The hardest part of administering a collection, or a trust, is that of finding suitable trustees, CEMT, a trust of which I am a trustee is slowly winding down, the average age of trustees is high, and finding interested replacements is no easy task, we have taken a decision to wind things down slowly, while we are winding down, we are also helping to rehouse the remaining items in our care.

There really isnt much to learn from this situation - the NWM just ran out of time, and did not have a viable future

Sean,

thanks for the comprehensive explanation. I am not sure I understand your comment that "To suggest that anything went wrong would be incorrect"?
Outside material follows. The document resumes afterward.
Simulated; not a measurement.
{"formula": "K3NpF8", "space_group": "I4/mmm", "property": "magnetic ground state among collinear orders", "method": {"name": "r²SCAN+U (U = 1 eV on Np)", "program": "dft", "known_error": "Our tests don't give its error for the magnetic order of a compound of Np or Pu, and it can choose the wrong order, or give one to a crystal that really has none."}, "notes": ["The moments are spins alone, and a site's is that within a sphere whose radius is about 0.4 of its atom's shortest bond.", "The values with spin–orbit coupling rest on a further run, with no atom moved and the spins started along c. All the others leave it out. A small change in an actinide's spin doesn't show that the coupling matters little.", "The moments on neptunium are the spins alone, without the orbital moment, which opposes the spin and is usually as large or larger. The real moments on neptunium, and their order, may be quite different, or they may vanish."], "caution": "Some of these results are doubtful; see the notes after them.", "values": {"magnetic_order": "ferromagnetic", "kind_of_order_is_decided_in_this_method": false, "net_moment_μB_per_formula_unit": 2.0, "magnetisation_T": 0.11, "site_moments_μB": {"Np": 1.8}, "with_spin_orbit": {"sizes_of_spin_moments_μB": {"Np": 1.68}, "net_spin_moment_μB_per_formula_unit": 1.88}, "without_it_on_the_same_k_points": {"sizes_of_spin_moments_μB": {"Np": 1.8}, "net_spin_moment_μB_per_formula_unit": 2.0}, "list_of_orders": [{"order": "spins opposed in none of the Np–Np pairs at 5.91 Å and all at 7.17 Å", "energy_meV_per_magnetic_atom": -0.1}, {"order": "parallel spins", "energy_meV_per_magnetic_atom": 0}, {"order": "spins opposed in half of the Np–Np pairs at 5.91 Å and half at 7.17 Å", "energy_meV_per_magnetic_atom": 0.0}, {"order": "spins opposed in all of the Np–Np pairs at 5.91 Å and half at 7.17 Å", "energy_meV_per_magnetic_atom": 0.3}]}, "structure": {"cell": {"a": 5.911, "c": 11.651}, "sites": [["K", "2a", 0, 0, 0], ["K", "4d", 0, 0.5, 0.25], ["Np", "2b", 0, 0, 0.5], ["F", "16m", 0.2144, 0.2144, 0.3919]], "relaxed_in": "r²SCAN+U (U = 1 eV on Np)", "starting_structure": "a calculated one, made by putting other elements into a structure from the Materials Project or the Crystallography Open Database and relaxing it with the learned potential PET-OMat"}, "ground_state": {"method": "r²SCAN+U", "program": "dft", "energy_above_hull_meV_per_atom": 0}, "notes_on_the_results": {"notes": ["By their coarse meshes of k-points, the list's energies can be several meV off.", "The lowest orders that were compared lie within 1 meV per magnetic atom of each other, so in this method the crystal would order only below about 10 K, if at all, unless other pairs of spins couple more strongly.", "The magnetic order is undecided, since the lowest states are too close to rank with confidence. One of them has opposed spins and no net moment, and the values are for another.", "This is the lowest state found from five collinear starts. The list's distances and energies, per Np, are from rougher runs with fewer k-points, on the structure relaxed from parallel spins. With the full k-points, and relaxed only where that promised a gain, the best other state lies within 0.1 meV per Np of it. The list leaves out the state without moments, which lies at +2036.", "The electrons with a U may settle in several states, and this is the lowest that a search found in this cell."]}}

Surely, if you set out to do something - presumably in this case to set up a public museum where equipment was preserved and displayed - and you end up with "100 foot long tunnels of rotting equipment" (to quote Rod Burman, one of the Trustees, in Radio Bygones) - something has gone very badly wrong?

At the very least, artefacts should have been disposed of before anyone even thought to place the first bit of equipment in any tunnel. It should hardly be a surprise that Douglas got ill - after all most of us get ill and die sooner or later. Surely any viable Trust has to take these realities into account?

Your comment on the difficulty of finding Trustees is very pertinent to my own work with the ERT. But hopefully being forewarned is to be fore-armed. I am trying to update our constitution to direct Trustees to move equipment to other institutions should they find it impossible to look after equipment or find other trustees to carry out the work.

Naturally, those who set up Trusts can only anticipate a certain range of disasters befalling it. We can't plan for everything - but we can require Trustees in the future not to ensure that equipment is properly looked after - and if they can't do it, then to move it on to someone who can.